Learning Experience 2: What are Human Rights?

Learning Goal: Defining human rights in Canada




• Icebreakers for the Classroom
• Ask students if they can list what they consider to be human rights. Begin by offering examples such as free speech, religious freedom, etc.
• Have a discussion about human rights. Post notes on the discussion (either on the board or virtually) and invite students to post their ideas themselves. Possible questions to ask:
1. What do you know about human rights?
2. Are human rights important?
3. What is the difference between rights, freedoms, privileges?
4. What is social justice?
5. What is the difference between social justice and human rights?
6. Are rights ever violated?

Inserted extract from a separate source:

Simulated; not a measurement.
{"formula": "CsDyCdSe3", "space_group": "Cmcm", "property": "relaxed structure and ground state", "method": {"name": "vdW-DF3-opt2", "program": "VASP 6.6.1", "in_general": "The crystal is relaxed with density functional theory in VASP, a plane-wave PAW code, using vdW-DF3-opt2, a nonlocal van der Waals functional, with spin. DFT starts from a learned potential's guess (PET-MAD or PET-OMat) where that lies near the starting structure, and from the starting structure too where the guess goes far. A few collinear magnetic orders are tried wherever a moment survives, and the relaxation keeps the starting symmetry unless such an order lowers it. All this is at 0 K, for perfectly ordered crystals, without zero-point energy, spin–orbit coupling or a Hubbard U. VASP gives the energies, forces and stresses, and our own optimiser moves the atoms and the cell, with the stress corrected for the finite cutoff.", "caveats": ["Holding 4f in the core can leave false steps in formation energy against La and Lu, which keep it in the valence. We haven't measured them in vdW-DF3-opt2. A frozen 4f shell overstates the lanthanides' contraction. In our r²SCAN tests against measured cells, insulators' volumes were typically 2% too large with Pr or Nd and 1 to 2% too small with Dy to Tm, against 0.5% too large with Y, La or Lu.", "Our PAW files hold the 4f electrons of Dy in the core, as those of a trivalent ion, so its 4f moments and levels are left out unless a method treats that shell by name."]}, "notes": ["Dy is calculated as trivalent, with its 4f electrons held in the core, so their moment and levels are left out.", "Holding 4f in the core can leave false steps in formation energy against La and Lu, which keep it in the valence. We haven't measured them in vdW-DF3-opt2. A frozen 4f shell overstates the lanthanides' contraction. In our r²SCAN tests against measured cells, insulators' volumes were typically 2% too large with Pr or Nd and 1 to 2% too small with Dy to Tm, against 0.5% too large with Y, La or Lu."], "structure": {"cell": {"a": 4.234, "b": 15.769, "c": 11.02}, "sites": [["Cs", "4c", 0, 0.2559, 0.25], ["Dy", "4a", 0, 0, 0], ["Cd", "4c", 0, 0.5425, 0.25], ["Se", "4c", 0, 0.9384, 0.25], ["Se", "8f", 0, 0.378, 0.543]], "relaxed_in": "vdW-DF3-opt2", "starting_structure": "a measured one from the Crystallography Open Database", "before_relaxation": {"space_group": "Cmcm", "cell": {"a": 4.242, "b": 15.827, "c": 11.083}, "sites": [["Cs", "4c", 0, 0.2574, 0.25], ["Dy", "4a", 0, 0, 0], ["Cd", "4c", 0, 0.5417, 0.25], ["Se", "4c", 0, 0.9402, 0.25], ["Se", "8f", 0, 0.3798, 0.5453]]}}, "values": {"volume_Å3_per_atom": 30.66, "density_g_per_cm3": 5.82, "formation_energy_eV_per_atom": -1.388, "band_gap_eV": 1.99, "least_direct_gap_eV": 1.99, "magnetic_order_without_4f_moments": "none"}, "measured": ["Measured at 153 K: a = 4.242 Å, b = 15.827 Å and c = 11.083 Å (Mitchell et al., Inorganic Chemistry, 2003; COD 4313794). The relaxed volume is 1.1% smaller. In the measured cell, the relaxed fractional coordinates put every atom within 0.04 Å of its measured place."], "notes_on_the_results": {"notes": ["Relaxed CsDyCdSe₃: space group Cmcm, 12 atoms in the primitive cell, 30.66 Å³ per atom, 5.82 g/cm³", "Neighbours: Cs has 8 Se (2 at 3.57 and 6 at 3.76 Å). Dy has 6 Se (4 at 2.90 and 2 at 2.92 Å) [DySe₆ octahedron, angles 86 to 94°]. Cd has 4 Se (2 at 2.60 and 2 at 2.68 Å) [CdSe₄ tetrahedron, angles 104 to 122°]. Se1 has 2 Cd at 2.68 Å, 2 Dy at 2.92 Å and 2 Cs at 3.57 Å. Se2 has 1 Cd at 2.60 Å, 2 Dy at 2.90 Å and 3 Cs at 3.76 Å. The shortest Dy–Cd distance is 3.54 Å and Cs–Cd 3.98 Å.", "Formation energy: −1.388 eV per atom, from bcc Cs (space group Im-3m), hcp Dy (space group P6_3/mmc), hcp Cd (space group P6_3/mmc) and trigonal Se (space group P3_121).", "Magnetism: no moments survive from a start with parallel spins. Dy's 4f moment is left out, since its 4f electrons are held in the core.", "Band gap (vdW-DF3-opt2): 1.99 eV, direct, at Γ."]}, "run_times": {"this_calculation": ["VASP, vdW-DF3-opt2 single point, 2 runs (12 atoms): 66 s (81 k-points) and 70 s (20 k-points, spin-polarised, light settings) on 16 vCPUs.", "The learned potential PET-OMat, finite-difference Hessian to precondition DFT's relaxation (12 atoms): 8 s on 4 vCPUs (Intel Xeon).", "VASP, vdW-DF3-opt2 relaxation (12 atoms, 20 k-points, 4 steps): 3.5 min on 16 vCPUs (Intel Xeon).", "VASP, vdW-DF3-opt2 single point with band energies (12 atoms, 24 k-points, bands at 53 k-points): 3.3 min on 16 vCPUs (Intel Xeon).", "Together these used 2.4 vCPU-hours."]}}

Does the legislation of human rights eradicate social problems?
7. How can we pursue social justice while protecting human rights?
8. See page 44 in Debating Rights Inflation in Canada: A Sociology of Human Rights.
Considerations: “If social justice is a dialogue around grievances against state and society, then human rights are those principles that make the dialogue possible” (Debating Rights Inflation in Canada: A Sociology of Human Rights, p. 10).
“Rights have … been a rallying cry for those committed to equality, inclusivity, and diversity rather than exclusion and privilege” (Human Rights in Canada: A History, p. 7).


• Human Rights Defined

• Have students brainstorm as a group what they consider human rights or what 3 words come to mind when they think of human rights.
• What should we teach as human rights in school? (Debating Rights Inflation in Canada: A Sociology of Human Rights, p. 54.)
• Ask students to list the three most important human rights. • History of Rights in Canada:
1. The Evolution of Human Rights in Canada
2. Canada’s Human Rights History


• Book a workshop with the Canadian Civil Liberties Association.